I love chocolate – dark chocolate that is.  There are probably people out there who don’t like chocolate but I don’t know any of them.  I like it so much I buy bars of the stuff at a time and my pantry, as well as my purse, desk drawer and work bag, are never without it.  Most of the time I just break off pieces and savor the chocolate as is but when I crave something a little more involved, I try to incorporate all that dark chocolaty goodness in a recipe.

So for my first post, I am sharing a simple, spicy chocolate that’s a little exotic and really yummy.  Like, really yummy.

Spicy Dark Chocolate:

4 oz dark chocolate, broken into pieces

(I use equal parts 72% and 85% cocoa content)

1/4 to 1/2 tsp chile pepper

pinch of salt

  1. Melt chocolate over double boiler.
  2. Stir in chile pepper and salt.
  3. Pour into candy mold or free form on a silpat-lined cookie sheet and refrigerate until firm.
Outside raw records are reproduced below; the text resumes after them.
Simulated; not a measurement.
{"formula": "SrCa2Ag2Ge2", "space_group": "R-3m", "property": "optical response and colour of a metal", "method": {"name": "r²SCAN", "program": "dft", "known_error": "In our tests on 21 metals, its reflectance near 633 nm missed the measured one by 4 percentage points in the median, but by 19 to 28 in copper, TiN and AuAl₂, and in an earlier test by 38 in VN."}, "notes": ["The spectrum is that of independent particles, without local fields or spin–orbit coupling. The free electrons' damping isn't calculated, but taken as 0.1 eV. The transitions between bands are smeared by 0.1 eV, and their lifetimes, which would smooth peaks and dips, are left out.", "A reflectance is a flat surface's at normal incidence, and the colour is that of its mirror reflection in daylight. They and ε are means over polarisations. The film is free-standing and has that mean ε, and the sunlight is AM1.5G. The sphere is far smaller than the wavelength, and a value for a range is a mean over photon energy.", "r²SCAN puts the filled d bands of Ag too high, so any transitions from them begin too low, in a true metal by some tenths of an eV."], "caution": "Some of these results are doubtful; see the notes after them.", "values": {"unscreened_plasma_energy_of_free_electrons_eV": null, "polarisation_of_plasmon_and_onset": "none, as they are those of the mean ε", "lowest_plasmon_eV": null, "interband_onset_eV": null, "reflectance_percent": {"450 nm": 53, "550 nm": 52, "633 nm": 46, "650 nm": 44}, "permittivity_at_633_nm": {"ε1": 22, "ε2": 13}, "interband_ε2": {"0.5 eV": 1.2, "0.75 eV": 1.0, "1 eV": 5.4, "1.25 eV": 10, "1.5 eV": 7.9, "2 eV": 16, "3 eV": 13, "5 eV": 5.4}, "colour_CIELAB": {"L*": 76, "a*": -3, "b*": -2, "C*": 3}, "sunlight_absorbed_by_an_opaque_piece_percent": 57, "daylight_through_a_10_nm_film_percent": 19, "width_of_hyperbolic_range_eV": 0.0, "absorption_of_a_small_sphere_in_water_um2_per_um3": {"400 to 700 nm": 11, "700 to 1350 nm": 2.7}, "mean_interband_ε2_from_800_to_2500_nm": 5.4}, "structure": {"cell": {"a": 4.696, "c": 27.908}, "sites": [["Sr", "3a", 0, 0, 0], ["Ca", "6c", 0, 0, 0.1279], ["Ag", "6c", 0, 0, 0.4091], ["Ge", "6c", 0, 0, 0.2503]], "relaxed_in": "r²SCAN", "starting_structure": "a calculated one from the Alexandria database"}, "ground_state": {"method": "r²SCAN", "program": "dft", "energy_above_hull_meV_per_atom": 33, "magnetic_order": "none"}, "notes_on_the_results": {"notes": ["In this method it is a semimetal, whose few free carriers depend on how the Fermi level is smeared. Their plasma energy comes out about 1.1 eV (1.2 across c and 1.0 along c), which is too rough to count as a value, and the plasmon gets none either.", "Up to 8 eV, the mean ε₂ of the transitions between bands has local peaks of 11 at 1.2 eV and 23 at 2.4 eV. It is already over 1 at 0.3 eV, the lowest energy that is looked at, so no onset is given.", "At 633 nm, by axis, ε is 25 + 17i across c and 17 + 3.6i along c. Depending on the polarisation, it reflects 50% across c and 37% along c, a contrast of 13 points.", "The absorption of a small sphere of it in water has no strong, clear peak between 0.5 and 5 eV, but rises to 82 μm² per μm³ by 5 eV. The sphere's plasmon needs ε₁ near −3.5 and a small ε₂.", "From 2.58 eV to 3.65 eV, ε₁ is negative for one polarisation and positive for another, and that is the widest of several such stretches. But to count as hyperbolic it has to be larger in size than ε₂ in both, and no such range is 0.05 eV wide. Within that stretch it comes nearest at 2.90 eV, where ε is −4.1 + 15i across c and 3.8 + 14i along c."]}, "run_times": {"this_property": ["r²SCAN single point with independent-particle optics (7 atoms, 392 k-points, 114 bands, k·p interpolation between the k-points): 61 s on 4 vCPUs (AMD EPYC)."]}}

W(110) the inhibitors move aside by up to 2.6 Å, with no barrier calculated for that, so the layer may block more than this. On W(110) some sorts of reaction weren't searched, and could be faster. On SiO₂ the precursor is taken up by reacting (O–H* + HfCp(OMe)₃ → O–Hf(C₅H₅)(OMe)₂* + MeOH), at under 10^-10 s⁻¹. On SiO₂ some sorts of reaction weren't searched, and could be faster. Its calculated uptake is at least tenfold faster on W(110) by all 3 methods. It's under 10^-4 s⁻¹ on both by all 3 methods.", "with one molecule missing from each such layer": "By r²SCAN+rVV10, on W(110) the precursor binds by 3.2 eV and stays, and is assumed to be taken up at every collision, which is an upper limit, as any barrier on its way in is left out. On SiO₂ the precursor is taken up by reacting (O–H* + HfCp(OMe)₃ → O–Hf(C₅H₅)(OMe)₂* + MeOH), at about 10^1 s⁻¹. On SiO₂ some sorts of reaction weren't searched, and could be faster. Its calculated uptake is at least tenfold faster on W(110) by all 3 methods. It's over 1 s⁻¹ on both by r²SCAN+rVV10 and optB88-vdW."}}, "run_times": {"about": "Measured hours of all the calculations that this pair draws on, most of which other records share. A card is a GPU.", "programs": ["dft", "dft", "PET-MAD-S 1.6.0", "dft-python", "simple-dftd3 1.7"], "r²SCAN+rVV10": {"core_hours": 1801.29, "card_hours": 0.21}, "rev-vdW-DF2": {"core_hours": 132.31}, "optB88-vdW": {"core_hours": 169.89}, "HSE06-D3(BJ)": {"core_hours": 32.51, "card_hours": 0.19}, "ωB97M-V": {"core_hours": 101.98, "card_hours": 0.37}, "searches, and other runs": {"core_hours": 584.93, "card_hours": 0.27}}}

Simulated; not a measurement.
{"material": "amorphous B₀.₅Ga₀.₅O₁.₀₉N₀.₂₇ on 4H-SiC", "family": "amorphous insulators on GaN and silicon carbide", "design": {"channel": "4H-SiC", "host": "Ga", "guest": "B", "share": 0.5, "nitrogen": 0.2}, "what": "one periodic stack of amorphous B₀.₅Ga₀.₅O₁.₀₉N₀.₂₇ and 4H-SiC(0001), with two interfaces", "formula": "Ga26B26C120H24N16O66Si120", "method": "Quenched from the melt with the learned potential PET-MAD, and partly relaxed in r²SCAN with the channel's inner planes held. The barriers use this stack's line-up, HSE06 edges for the channel, and dielectric-dependent PBE0 edges for the vibrating glass. The channel is two mirrored halves, whose backs are capped with hydrogen and face each other across a gap.", "check_against_measurements": {"summary": "Barriers for holes were compared with 18 photoemission values from three groups, mostly of simple oxides on GaN. A change of insulator within one group's values was 0.63 eV off, against 1.03 eV for predicting no change, but among the metal oxides alone it was hardly better than predicting no change. Barriers for electrons failed the same check (1.6 eV off, no better than no change), and oxynitrides, the interface's own dipole and the other properties are unchecked.", "properties": {"barrier for holes": {"bar": "missed, with an error in a change of 0.63 eV, where 0.5 was allowed and predicting no change gives 1.03", "least_change_taken_as_resolved": "0.65 eV"}}, "failed": {"barrier for electrons": "an error in a change of 1.63 eV, against a bar of 0.50 and 1.60 for predicting no change"}}, "known_limit": "Against 12 measured cases on GaN and SiC, ten of this method's conduction edges were within about 0.8 eV, as often high as low. MgO's was about 3 eV too low, and that of an oxide of Al and Ti 1.5 eV too high. So a change in the barrier for electrons between insulators was no better than predicting none.", 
8.2, 66, 550, 3000], "still_changing_in_the_last_cycle": "75 to 175 °C", "C left in broken ligands by its first dose": [2.1, 4.3, 7.8, 0.0078, 0, 0, 0], "at_150_°C_where_the_cycles_give_no_growth": {"left_on_each_nm2": {"Cl*": 2.3, "Me-amd*": 1.8, "SiN(C(CH3)(NCH3))(CH3)*": 1.8, "Rh(Me-amd)*": 0.38}, "most_limiting_step": "Me-amd* → CH3CNCH3* + CH3N*, in the dose and purge of SiH3Cl. Its barrier on the bare face is 1.43 eV. Made ten times faster both ways, it raises the growth a few cycles later from 0.064 to 0.32, the most of 12 tried that pile up no residue. Over the last 20 of 200 more cycles the mean growth is 0.33 with that haste, and 0.064 without."}}, "rev-vdW-DF2, if every adsorbate crowds every other": {"50 to 75 °C": "no growth of RhSi, with solid Si3N4 favoured", "100 °C": "no growth of RhSi, with solid C favoured", "125 to 150 °C": "no growth of RhSi, with solid Si3N4 favoured", "175 to 200 °C": "no growth of RhSi, with solid C favoured", "225 °C": "unlimited growth, off the film's composition, with solid C favoured", "250 to 275 °C": "unlimited growth, with solid C favoured", "300 to 650 °C": "unlimited growth, off the film's composition, with solid C favoured"}, "rev-vdW-DF2, if a metal atom can join or leave the film with one halogen, as at a kink": {"50 to 125 °C": "no growth of RhSi, with solid Si3N4 favoured", "150 °C": "no growth of RhSi, with solid SiC favoured", "175 to 275 °C": "unlimited growth, with solid C favoured", "300 to 650 °C": "unlimited growth, off the film's composition, with solid C favoured"}}, "one_simulated_cycle": {"about": "Cycle 20 of rev-vdW-DF2's simulation at 175 °C, on each nm². Only the largest amounts are given.", "doses": [{"dose": "Rh(Me-amd)(CO)2", "gases_given_off_less_taken_up": {"CO(g)": 1.5, "H2(g)": 1.1, "Rh(Me-amd)(CO)2(g)": -0.86, "HCN(g)": 0.82, "CH3NCCH2(g)": 0.65, "CH3CHNCH3(g)": 0.12, "C2H4(g)": 0.037}, "left_after_its_purge": {"Si*": 14, "Rh(CO)2*": 2.0, "Rh(CO)*": 0.69, "CH3NCCH2*": 0.43, "CH3CNCH3*": 0.37, "CH2NC*": 0.3}, "change_in_solids": {"Rh3Si4(s)": 0.17}}, {"dose": "SiH3Cl", "gases_given_off_less_taken_up": {"H2(g)": 3.5, "SiH3Cl(g)": -2.3, "SiCl2(g)": 1.1, "CO(g)": 0.17, "HCN(g)": 0.044, "CH3CHNCH3(g)": 0.0098}, "left_after_its_purge": {"Si*": 15, "Rh(CO)2*": 2.1, "CH3NCCH2*": 0.57, "CH2NC*": 0.24, "Rh(CO)*": 0.21, "CN*": 0.2}, "change_in_solids": {"Rh3Si4(s)": 0.11}}]}, "simulated_window_up_to_400_°C": {"rev-vdW-DF2": "none", "r²SCAN+rVV10": "none", "optB88-vdW": "none", "RPBE": "none", "agreement": "No functional has one.", "rev-vdW-DF2, if every adsorbate crowds every other": "none", "rev-vdW-DF2, if a metal atom can join or leave the film with one halogen, as at a kink": "none"}}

Mmmm.  The high cocoa content is very pronounced but the heat from chile is subtle and lingers.  I used a mix of cayenne pepper and a mild New Mexico chile powder with a smoky flavor.  Because I’m kind of a wimp when it comes to hot stuff, I started out with just a pinch of pepper.  But the bitter chocolate really calls for more heat to balance out the flavor.  Then I sprinkled some Maldon flake sea salt on the chocolate just because I wanted something salty.  Even though my husband didn’t care for the salt, my 15-month old daughter happily ate her piece.  Chocolate mustache, anyone?

While chocolate isn’t exactly primal, dark chocolate is lower in refined sugar and is a nice treat once in a while.  Now, I just need to work out the “once-in-a-while” part.